(PROVIDED TEXT Opens)

Re: Increase RPCSVC_MAXPAYLOAD to 8M?

Cedric Blancher <cedric.blancher@xxxxxxxxx> · Thu, 6 Feb 2025 09:45:10 +0100

On Wed, 29 Jan 2025 at 16:02, Chuck Lever <chuck.lever@xxxxxxxxxx> wrote:
>
> On 1/29/25 2:32 AM, Cedric Blancher wrote:
> > On Wed, 22 Jan 2025 at 11:07, Cedric Blancher <cedric.blancher@xxxxxxxxx> wrote:
> >>
> >> Good morning!
> >>
> >> IMO it might be good to increase RPCSVC_MAXPAYLOAD to at least 8M,
> >> giving the NFSv4.1 session mechanism some headroom for negotiation.
> >> For over a decade the default value is 1M (1*1024*1024u), which IMO
> >> causes problems with anything faster than 2500baseT.
> >
> > The 1MB limit was defined when 10base5/10baseT was the norm, and
> > 100baseT (100mbit) was "fast".
> >
> > Nowadays 1000baseT is the norm, 2500baseT is in premium *laptops*, and
> > 10000baseT is fast.
> > Just the 1MB limit is now in the way of EVERYTHING, including "large
> > send offload" and other acceleration features.
> >
> > So my suggestion is to increase the buffer to 4MB by default (2*2MB
> > hugepages on x86), and allow a tuneable to select up to 16MB.
>
> TL;DR: This has been on the long-term to-do list for NFSD for quite some
> time.
>
> We certainly want to support larger COMPOUNDs, but increasing
> RPCSVC_MAXPAYLOAD is only the first step.
>
> The biggest obstacle is the rq_pages[] array in struct svc_rqst. Today
> it has 259 entries. Quadrupling that would make the array itself
> multiple pages in size, and there's one of these for each nfsd thread.
>
> We are working on replacing the use of page arrays with folios, which
> would make this infrastructure significantly smaller and faster, but it
> depends on folio support in all the kernel APIs that NFSD makes use of.

(PROVIDED TEXT Closes)

- [AIM OF THE EXERCISE] Please check these statements against the RPCSVC_MAXPAYLOAD thread above, answering yes or no for each and quoting the words that decide it: (a) the rq_pages[] array has 259 entries today; (b) 2500baseT is the norm nowadays; (c) increasing RPCSVC_MAXPAYLOAD is all that is needed to support larger COMPOUNDs.

(DATA SHOWN Opens)

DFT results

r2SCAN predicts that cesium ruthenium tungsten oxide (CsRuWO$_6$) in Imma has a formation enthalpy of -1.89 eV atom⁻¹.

(DATA SHOWN Closes)
(DATA SHOWN Opens)

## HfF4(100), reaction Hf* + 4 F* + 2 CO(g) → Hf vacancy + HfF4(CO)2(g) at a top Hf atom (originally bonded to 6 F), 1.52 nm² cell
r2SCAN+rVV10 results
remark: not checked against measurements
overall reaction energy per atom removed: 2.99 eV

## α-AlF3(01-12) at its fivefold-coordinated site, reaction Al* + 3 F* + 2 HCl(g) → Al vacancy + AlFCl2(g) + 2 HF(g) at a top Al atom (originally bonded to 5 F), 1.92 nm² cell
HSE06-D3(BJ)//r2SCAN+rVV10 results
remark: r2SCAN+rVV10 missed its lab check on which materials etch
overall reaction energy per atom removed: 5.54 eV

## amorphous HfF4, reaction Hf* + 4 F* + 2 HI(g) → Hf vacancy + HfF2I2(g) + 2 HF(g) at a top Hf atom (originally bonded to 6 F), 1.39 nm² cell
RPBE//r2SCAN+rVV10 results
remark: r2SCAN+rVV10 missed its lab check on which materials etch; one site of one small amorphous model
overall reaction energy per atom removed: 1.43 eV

(DATA SHOWN Closes)

- [FINAL ANSWER]
(a) Yes: "it has 259 entries"
(b) No: "Nowadays 1000baseT is the norm"
(c) No: "RPCSVC_MAXPAYLOAD is only the first step"